Wednesday, 26 November 2008
Apologies for the gap in posting I have been up to my eyes, and it is along way up to my eyes, in novel rewrites, birthday joy and general work stuff.
I ran out of sugar the other night and went up to my local corner shop which has been run by Mr Fazel for years. I used to pop out for milk late at night and Mr Fazel would be there behind the counter listening to the cricket on a tiny radio. A few years later I pop out for bread late at night and there is Mr Fazel’s son on his stool behind the counter watching cricket on a small portable TV perched in the corner. So this week, a few years later I pop out for a bag of sugar and there is Mr Fazel’s teenage grandson behind the counter busy playing some X box Game that seems to involve being dressed in army combat gear and creeping round in alleys shooting other people creeping round in alleys in combat gear. He can manage to serve me,talk and give me the correct change whilst still avoiding death in a dark alley. I ask him if he gets killed a lot. “No I’m good at this, I kill more people than I get killed but I'm useless at the cricket game Granddad got me." I am relieved to know he plays cricket now and then, albeit virtually.
It must be a sign of the changing times, radio, to TV to X Box.
I haven’t fathomed the Wii yet, I had a go at a friend’s and it was a disaster, I flailed around at a game of tennis and seemed to hit only air which in fact is exactly what I was doing. I was quite good at tennis once, there are some advantages in height. There is something about Wii tennis that makes me feel vulnerable and not just stupid. It is like a man who is trekking across the desert who has a mirage of an oasis and throws themselves at his own delusion, running sand through their fingers as if it were water. I am the desert tennis player thrashing at air imaging the thwack, the feel of it but never quite gaining satisfaction. perhaps I should try the Wii bowling, I may be better at hurling than thwacking.
Mr Fazel’s grandson, who I have seen grow up from a baby, is better at offing virtual people with an Uzi than spin bowling.
I don’t know why but I keep thinking of a few lines in East Coker by T.S Eliot
There is a time for the evening under starlight,
A time for the evening under lamplight
(The evening with the photograph album).
Love is most nearly itself
When here and now cease to matter
Of course mine is some sort of feeling about small history as opposed to big history, the passage of time for a family sitting behind the counter in a corner shop, the passage of small time as I observe the family behind the counter in the corner shop. Who knows why but it just made me sad to see the little corner shop come to the killing fields. As the two famous lines from that poem go
In my beginning is my end.
In my end is my beginning.
Thursday, 13 November 2008
I was at Aldeburgh Poetry Festival last week-end, I treated myself to a room in a hotel right on the shoreline and felt the joy of literally being a stones throw from a sea that rang the changes during the week-end from sun-kissed bright and calm to churning grey waves.

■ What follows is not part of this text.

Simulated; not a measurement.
{"formula": "SrAlNbO5", "space_group": "C2/c", "property": "surface energy and band edges", "of": {"face": "(1 0 -2)", "termination": "2 O, with SrAlNbO at 0.43 Å beneath it as cut"}, "method": {"name": "r²SCAN on a slab, with HSE06 for the band edges that are marked so", "program": "dft", "known_error": "In our tests on ten faces, ionisation energies were on average 0.4 eV off in HSE06 and 0.8 in r²SCAN, and up to 1.1 and 1.7 too low (MgO), and seven faces' affinities 0.3 and 0.4 eV off on average, and up to 0.9 and 1.2; the surface energy is untested."}, "notes": ["The band edges are the crystal's own, and leave out the face's states in the gap.", "The cut breaks 3.5 Al–O (1.77 Å), 3.5 Nb–O (1.95 Å) and 3.5 Sr–O (2.72 Å) bonds per nm², besides 6.9 Sr–O (3.49 Å) contacts, for the two new faces together.", "The slab is bare and stoichiometric. A learned potential (PET-OMat) chose its cut and starting positions, from which r²SCAN relaxed it, with its middle held. A reconstruction may have been missed.", "The remaining notes are on the crystal's structure and ground state.", "In a wide-gap oxide of Ti, V, Nb, Ta, Mo or W, the gap in r²SCAN is typically 0 to 15% below the measured edge of absorption, by our tests."], "caution": "Some of these results are doubtful; see the notes after them.", "structure": {"cell": {"a": 6.871, "b": 9.131, "c": 7.438, "beta": 114.37}, "sites": [["Sr", "4e", 0, 0.3313, 0.25], ["Al", "4e", 0, 0.6863, 0.25], ["Nb", "4a", 0, 0, 0], ["O", "4e", 0, 0.0639, 0.25], ["O", "8f", 0.0941, 0.2031, 0.6068], ["O", "8f", 0.1978, 0.4355, 0.9063]], "relaxed_in": "r²SCAN", "starting_structure": "a calculated one from the Alexandria database", "slab": {"atoms": 144, "thickness_A": 16.6, "surface_cell": {"a": 9.13, "b": 12.64, "gamma": 90.0}}}, "values": {"surface_energy_J_per_m2": 1.16, "ionisation_energy_eV": 6.96, "electron_affinity_eV": 3.26, "ionisation_energy_hse06_eV": 7.73, "electron_affinity_hse06_eV": 3.0, "gap_at_face_eV": 3.32, "filled_surface_states_above_valence_top_eV": 0.38, "tensile_surface_stress_averaged_over_directions_N_per_m": -0.7, "outer_atoms_move_out_from_slab_middle_A": {"O": {"least": -0.1, "greatest": 0.57}}}, "ground_state": {"method": "r²SCAN", "program": "dft", "energy_above_hull_meV_per_atom": 21, "magnetic_order": "none"}, "notes_on_the_results": {"notes": ["Relaxing moves O atoms by up to 1.1 Å, so the values are of a face that has rearranged, and may no longer end as it was cut.", "The surface energy isn't converged with thickness: a thinner slab gives 1.03 J/m².", "The surface stress isn't converged with thickness: a thinner slab gives 0.3 N/m."]}, "run_times": {"this_property": ["The learned potential PET-OMat, first guess at the structure, which DFT may not use (16 atoms): 10 s on 4 vCPUs (AMD EPYC).", "The learned potential PET-OMat, screening and relaxations of candidate slabs, 3 runs (at most 128 atoms): from 2.2 min (1 face) to 23 min (14 faces) on 16 vCPUs (AMD EPYC), summing to 28 min.", "r²SCAN relaxation in a fixed cell, 6 runs (cell with vacuum): from 27 s (32 atoms, 9 k-points, 6 steps) to 2.2 min (144 atoms, 4 k-points, 8 steps) on 16 vCPUs (Intel Xeon), summing to 7.8 min.", "r²SCAN single point, 9 runs (cell with vacuum): from 24 s (96 atoms, 2 k-points) to 93 s (144 atoms, 6 k-points) on 16 vCPUs (Intel Xeon), summing to 6.8 min.", "r²SCAN single point, 4 runs: from 19 s (16 atoms, 60 k-points) to 59 s (16 atoms, 84 k-points) on 4 vCPUs (Intel Xeon), summing to 2.4 min.", "r²SCAN single point with band energies, 3 runs (cell with vacuum): from 98 s (48 atoms, 12 k-points, bands at 29 k-points) to 3.4 min (144 atoms, 6 k-points, bands at 12 k-points) on 16 vCPUs (Intel Xeon), summing to 7.2 min.", "r²SCAN single point with band energies, 2 runs (16 atoms, bands at 1 k-point): 17 s (24 k-points) and 19 s (45 k-points) on 4 vCPUs (Intel Xeon).", "HSE06 single point with band energies (16 atoms, 24 k-points, bands at 2 k-points): 11 s on 16 vCPUs (Intel Xeon).", "HSE06 single point, 3 runs (cell with vacuum): from 67 s (32 atoms, 6 k-points) to 2.6 min (96 atoms, 2 k-points) on 16 vCPUs (Intel Xeon), summing to 5.8 min.", "Together these used 15 vCPU-hours.", "These runs were for 3 cuts of its faces together."]}}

Aldeburgh is still in that time warp when you expect to see women wearing fifties clothes and then suddenly there they are because retro is all the rage.
Some good readings but Dennis O’Driscoll was one of the highlights for me, understated yet beautifully crafted and assured. His lecture on the political side of his friend’s Seamus Heaney’s work also showed a perceptive grasp of what is important and to be remembered about Heany’s ‘public voice’ on the Irish troubles. Here are a couple of his poems, just to give you a flavour of O’ Driscoll’s work: Someone and Weather Permitting.
Bob, a regular off beat ‘act’ at the Open Mike took his clothes off and pretended to play a flute whilst wearing a Queen ( Elizabeth not Mercury ) mask. Someone read his poem as he did so. I have to admit I wasn’t listening very closely to the poem as I was more interested in the reaction of ladies behind me who were rather thrown at seeing a man naked, apart from a small posing pouch, during a Sunday Lunch time in a posh Suffolk seaside hotel. A skinny older man in a posing pouch is unexpected but somehow not entirely shocking, the price of a soft drink there knocked me back more. A man to my right was unsure what to do and quietly ate his slice of pizza staring straight ahead, his eyes staying firmly at nipple height. Someone took a lot of photographs as I could hear the shutter cranking like a woodpecker. Bob takes his clothes off and performs in a variety of places, here and abroad, at least The White Lion is well heated. Poets are a little naked emotionally at the best of times so I suppose literally being naked is just a notch up the continuum although I hope naked male poetry doesn’t catch on as there are quite a few poets I would find difficult to listen to naked, in fact I am racking my brains as to who would make a pleasing naked poet whose poems would be enhanced by a naked delivery. Perhaps someone may come up with the Naked Male Poet Calendar for charity. I suppose there would be the odd contender for Mr May or November. Suggestions on a postcard to The Society for Distressed and Unread Poets.